A Judge Has Ruled in the Bitter Ownership Dispute Over Norman Rockwell Works That Once Hung in the White House

Was a long term loan to the White House used to disguise the theft of four valuable Rockwell drawings?

Portrait of Norman Rockwell at work. Photo Bettman, via Getty Images.

A bitter family dispute over how to split the inheritance of four Norman Rockwell drawings that hung in the White House for decades may finally be resolved. A federal judge upheld the ownership claim of just one of the possible heirs, William Nile Elam III.

The complicated quarrel centered around a series of illustrations known as “You Want to See the President,” which were completed by Rockwell during a visit to the White House in 1943 and published in The Saturday Evening Post. They show several classic American figures, including a senator and a beauty pageant queen, lining up to meet Franklin D. Roosevelt. They hung in the White House between 1978 and 2022.

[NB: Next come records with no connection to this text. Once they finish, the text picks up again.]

Q: What does DFT (LDA) give for lanthanum oxyselenide [P3̄m1]?
A: The hole mass (harmonic mean over directions) is 0.961 m_e.

Q: What does DFT-PBE give for La₄N₂Se₃ [Pnnm]?
A: The hole mass (harmonic mean over directions) is 1.165 m_e, the shear modulus (Hill average) is 29.63 GPa and the Young's modulus (Hill average) is 75.55 GPa.

Q: What does DFT-PBEsol give for monoclinic hafnia (remark: doubtful)?
A: The hole mass (harmonic mean over directions) is 2.615 m_e.

Q: What does mBJ give for lithium indium oxide [R3̄m] (remark: doubtful)?
A: The hole mass (harmonic mean over directions) is 1.500 m_e.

At the time of their completion, the original artworks were given to the president’s press secretary Stephen T. Early, whose heirs are now squabbling over their ownership. The contest began in 2017, when Early’s son Thomas Early saw the drawings hanging in the West Wing of the White House in the background of an interview with Donald Trump. He decided his nephew William Nile Elam II must have lent them without the family’s permission and requested that the works be taken down, which they eventually were last year. (The White House has not been accused of any wrongdoing.)

According to Elam’s account, Stephen Early gave the illustrations to his daughter, Helen Early Elam on the occasion of her graduation in 1949, just a few years before he died. She in turn gave them to her son William Elam, who lent them to the White House in 1978. In February of this year, Elam sought to set this version of events in stone by asking Virginia District Court to award him ownership.

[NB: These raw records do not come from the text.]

DFT results

## rhombohedral Li₂MgHgF₆ (space group R3), +3% uniaxial strain along [0001]
r²SCAN results
mean transverse strain ε_trans: -0.602 %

cubic InHgBa₂ (Fm-3m); DFT-LDA; formation energy from the elements -0.52 eV per atom
Rh3Ir (Pm-3m); TPSS; formation energy from the elements -0.01 eV per atom
tetragonal V₂SiO₅ (I4₁/amd); GGA-PBEsol; formation energy from the elements -2.47 eV per atom
tetragonal TaCdN₂ (I4₁/amd); r2SCAN+SOC (remark: doubtful: it includes the strain energy of another functional's geometry); formation energy from the elements -0.23 eV per atom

An illustration from Norman Rockwell’s 1943 series, You Want to See the President. Courtesy of the U.S. District Court for Eastern Virginia.

Though Thomas Early died in 2020, another of his sisters and his sons filed a counterclaim against Elam III, arguing that Helen Early Elam could not have legally passed on sole ownership of the illustrations to her son since she only owned one-third of the series. They said that she asked Thomas Early to borrow the works for an exhibition in San Francisco in 1980, suggesting that she couldn’t have believed she was their sole owner.

“William Elam took the Rockwells to the White House to conceal his removal of the artwork from his grandmother’s house,” the filing also alleged, “and to hide the Rockwells for a significant time period to ‘launder’ or ‘wash’ the ownership of artwork, in the effort to obtain sole ownership.” The relatives of Thomas Early also claimed that the fact the works were loaned anonymously was part of Elam’s scheme. They sought ownership and $350,000 in punitive damages.

It is not clear how they arrived at this figure but, in 2017, an unnamed auction house made an initial “unofficial appraisal” that the works could be worth around $8 million.

Elam’s claim was upheld by Judge Michael S. Nachmanoff of Federal District Court in Alexandria, Virginia, on October 31. He found that the case had a “clear outcome,” in part because when Stephen Early died in 1951, the illustrations were not listed in the official accounting of his estate, a document that was signed under oath by his wife Helen Early. “One can then conclude that the Illustrations were not part of Grandfather Early’s estate because he had already gifted them during his lifetime,” the judge decided.

There was also evidence, backed by a letter to the Rockwell Museum written in 1990 by Helen Elam, that the Rockwell illustrations had been in the possession of Elam or his mother since at least 1960, a full 18 years before they were lent to the White House. Though the defendants contested this, they were not able to explain where the Rockwells would have been instead between 1960 and 1969 and the only Early family estate to reference the works was Helen Elam’s.

The judge ruled that, based on the available evidence, Elam was “entitled to benefit from the common law presumption of ownership.”

The relatives’ only hope of countering this entitlement would have been to prove that Elam’s possession of the works was the result of theft. However, the judge said they were not able to put forward “the kind or quantity of evidence to establish theft.” They were unable to prove their assertion that Elam had lent the works to the White House anonymously to intentionally hide his identity, or that the loan was part of a grander scheme to assume sole ownership. According to Elam’s lawyers, the works were lent to the White House after thieves attempted to break into the home of Helen Early, Stephen Early’s wife and Elam’s grandmother, who died in 1978.

The illustrations have returned to Elam’s possession and, according to the New York Times, his lawyers said “he feels vindicated.”